Cheap Kindles, expensive Nokia

Sometimes prices can be surprising.

The first bit comes from iSuppli, the company that tears apart gadgets and tells the public how much the parts cost. They recently estimated that the newly redesigned $79 Apple iPod Shuffle costs just $21 to make. Today, iSuppli announced that the Amazon Kindle's guts cost just $185. The thing retails for $359! That gives Amazon a profit margin of close to 50 percent.

What are Kindle users paying for? Research and design, for one thing. But also the Sprint wireless access that comes bundled with each Kindle, that allows users to purchase books and newspapers on the fly. Royalties on the chips used in the device should also be factored into the equation, as Business Week points out.

Even with those costs accounted for, analysts say the hefty padding leaves room for Amazon to make a price reduction in the later this year, while still holding on to profitability. As Citigroup analyst Mark Mahaney told The Wall Street Journal, "Amazon is making a profit on both the razors and the razor blades."

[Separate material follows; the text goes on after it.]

Calculations on an O atom (bonded to 1 Ga and 2 Zn; 3.09 Å from the defect) at an O vacancy (charge +2; the missing O was bonded to 1 Ga and 2 Zn; nearest metals Zn at 2.3 Å, Zn at 2.6 Å, Zn at 2.7 Å, Zn at 2.7 Å and Ga at 3.1 Å) in amorphous gallium zinc oxide with an atomic Ga:Zn ratio of 1:5 with LAK on r²SCAN geometries (remark: such values missed their lab check; a learned potential made the glass; includes a lasting rearrangement of the glass; the sign means little, as η is near 1) yield a C_Q (e²qQ/h) of ¹⁷O of -3.45 MHz. With r2SCAN meta-GGA, we obtain for a Zn atom (bonded to 4 O; 3.60 Å from the defect) at an O vacancy (charge 0; the missing O was bonded to 1 In and 2 Ga; nearest metals Ga at 1.6 Å, Ga at 1.8 Å, In at 2.3 Å, Zn at 2.9 Å and Zn at 3.0 Å) in amorphous InGaZnO4 (remark: not checked against measurements; a learned potential made the glass; with the core hole its sign may differ) an initial-state Zn 1s core-level shift (CLS) from the mean Zn binding energy in the defect-free film of 0.04 eV and a change in the atom's initial-state Zn 1s binding energy on introducing the defect of -0.04 eV. Calculations on a surface Ru atom (bonded to H, 6 Al and 4 Ru; level with the adsorbate-free surface's top heavy atom; one of 2 alike) beside reacted GeH4 (split into GeH2 (on Ru) and 2 × H (on Ru)) on bare, unpassivated (110) RuAl (areal coverage of 1.00 per square nanometer) with r²SCAN ΔSCF on r²SCAN+rVV10 geometries (remark: its lab check passed, but had no case like this; other products may be lower) yield a XPS chemical shift of Ru 3d5/2 from the substrate component of -0.02 eV, an initial-state contribution to the Ru 3d5/2 core-level shift relative to the substrate peak of 0.11 eV and a core-hole screening contribution to the Ru 3d5/2 BE shift relative to the substrate signal of -0.13 eV. With r²SCAN + spin-orbit coupling + Boltzmann transport with a constant relaxation time, we obtain for GeLuRh (Pnma, No. 62) (r2SCAN cell and atomic positions, with c > a > b) (remark: the same calculation in r2SCAN missed its lab check on Hall coefficients for a constant mean free path) an ordinary Hall effect (OHE) coefficient in a weak a-axis magnetic field at 295 K (negative for electrons) of 3.45 ×10⁻¹⁰ m³/C, a weak-field ordinary Hall coefficient at 295 K with the magnetic field along the b axis of 2.44 ×10⁻¹⁰ m³/C, a normal Hall coefficient at 295 K in a weak magnetic field parallel to c (negative for n-type conduction) of -3.10 ×10⁻¹⁰ m³/C and a direction-averaged ordinary low-field Hall coefficient RH at 295 K (negative for electrons) of 0.930 ×10⁻¹⁰ m³/C. Calculations on P(i) in monoclinic HfO2 (P2_1/c, No. 14) with HSE06 hybrid DFT (remark: a lower state may be missing; this method missed its lab check) yield an upper limit of the stable charge-state range of 5 e and a lowest stable charge state q of -3 e. Calculations on the gas-phase dissociation SnHEt2 → SnHEt + C2H5 with ωB97M-V//ωB97X-D3(BJ) (remark: not checked against measurements) yield a bond dissociation energy (BDE) at 0 K of 1.53 eV. Calculations on a lone Ru atom adsorbed on W(110) with both in-plane lattice constants expanded by 3% with transition-state theory on RPBE with r²SCAN+rVV10's prefactor (remark: not checked against measurements) yield a k_hop per path along the easiest direction (T = 25 °C) of 0.057 s⁻¹, a k_hop per path along the easiest direction (T = 100 °C) of 28 s⁻¹, a k_hop per path along the easiest direction (T = 250 °C) of 34000 s⁻¹ and a k_hop per path along the easiest direction (T = 400 °C) of 1.7e+06 s⁻¹. Calculations on HfO2:(Ba,Mo) in the polar Pca2₁ phase, on 6.25% and 6.25% of cation sites respectively (zero pressure, one Hf28Ba2Mo2O64 SQS) with r²SCAN+rVV10 yield an average AIM (Bader) charge of Ba of 1.55 e, an average AIM (Bader) charge of Hf of 2.72 e, an average AIM (Bader) charge of Mo of 2.83 e and an average AIM (Bader) charge of O of -1.33 e. Calculations on a free-standing brookite TiO2(100) slab with 2 cation layers (indexed with a = 9.2 Å, b = 5.4 Å, c = 5.1 Å, no adsorbates) with one-shot HSE06 on r²SCAN+rVV10 orbitals and geometries (remark: not checked against measurements; the film left that phase as it relaxed, and what it became depends on the search; one-shot gaps come out too wide in this compound; the k-mesh can miss a band edge) yield an Eea averaged over the two sides of 3.82 eV and a computed energy band gap (counting any surface states) of 5.55 eV. Calculations on oxygen-vacancy–nitrogen complex near the interface of an amorphous HfO2 film on amorphous InGa3Zn2O8 (z = 0.1 Å into amorphous HfO2, with z = 0 at interface 2) with HISS (remark: one site in one model; a metastable level in HSE06; the same calculation in HSE06 missed its lab check) yield a defect level (0/-1) above EV of a-InGa3Zn2O8 of 2.26 eV. With r2SCAN meta-GGA, we obtain for an In atom (bonded to 5 O at 2.05 to 2.30 Å) in a-In–Ga–Zn–O with cation ratio In:Ga:Zn = 4:1:1 (defect-free, melt-quenched sample 4) (remark: such values missed their lab check, which had only other elements; a learned potential made the glass; the sign means little, as η is near 1) a ¹¹⁵In C_Q of 275 MHz and an electric field gradient asymmetry parameter of 0.92. Calculations on an In atom (bonded to 5 O; 3.94 Å from the defect) at interstitial H (charge -1; as a hydroxyl; nearest metals Zn at 2.5 Å, In at 2.7 Å, Zn at 2.7 Å, In at 3.0 Å and Ga at 3.1 Å) in a-In–Ga–Zn–O with cation ratio In:Ga:Zn = 2:2:1 with LAK on r²SCAN geometries (remark: such values missed their lab check, which had only other elements; a learned potential made the glass; metals trap two of the electrons, and in HSE06 such forms are almost never as stable as charge +1; the sign means little, as η is near 1) yield a ¹¹⁵In C_Q of 208 MHz. Calculations on gaseous In(acac)3⁻ (doublet, anion of: tris(acetylacetonato)indium) with ωB97X-D3(BJ) yield a minimum In–O distance between central atom and ligand of 2.051 Å, a longest In–O distance from the central atom to a ligand of 2.220 Å, a smallest ∠(O–In–O) of 81 deg and a largest oxygen–indium–oxygen bond angle of 173 deg. Calculations on HgPbSr (P6_3mc, No. 186) (r²SCAN geometry) with HSE06 + Boltzmann transport with a constant relaxation time (remark: the same calculation in r2SCAN missed its lab check on Hall coefficients for a constant mean free path) yield an ordinary Hall effect (OHE) coefficient in a weak a-axis magnetic field at 295 K (negative for electrons) of -43.3 ×10⁻¹⁰ m³/C, a normal Hall coefficient at 295 K in a weak magnetic field parallel to c (negative for n-type conduction) of -101 ×10⁻¹⁰ m³/C and a direction-averaged ordinary low-field Hall coefficient RH at 295 K (negative for electrons) of -62.5 ×10⁻¹⁰ m³/C. With scalar-relativistic LDA, we obtain for an isolated neutral W–Au atom pair (zero of energy at infinitely separated atoms, lowest electronic state obtained) (remark: not checked against measurements) an interaction potential at an internuclear distance of 1 Å of 307.6 eV. With PBEsol on r²SCAN+rVV10 geometries, we obtain for ferroelectric orthorhombic (Pca2_1) Hf0.5Zr0.5O2(111) sandwiched between short-circuited Al(111) electrodes (6 cation layers thick, ordered alloy, fcc Al strained to match the film, abrupt interfaces, single domain, polarization relative to cubic fluorite) (remark: the same calculation in r2SCAN+rVV10 missed its lab check; includes any change in the interface's bonding) a ferroelectric modulation of the electron barrier height (polarisation away from minus towards the electrode) of -0.08 eV.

Old-school Nokias highly sought-after

What would you pay for a secondhand cellphone with no Wi-Fi, GPS, camera, or even a color screen?

Does $32,413 sound fair?

A Dutch investigator recently observed someone shell out that much for the low-end candy-bar-style phone. The handset, it's alleged, is uniquely hackable, allowing those with the know-how to conduct "illegal online banking transfers," according to PC World.

Models of the Nokia 1100 manufactured in 2003 at a Bochum, Germany factory can reportedly be reprogrammed with someone else's phone number. They can then be used to intercept transaction authentication numbers (TAN), the one-time-use passwords many European banks text-message to customers. The result, apparently, can bring big returns for the hacker.

Nokia has said they don't know why the 1100, a model targeted at developing markets and originally sold for less than $130, would be commanding such a high price now, and denied any security flaws. "We have not identified any phone software problem that would allow alleged use cases," the company said Tuesday in an emailed statement to PC World.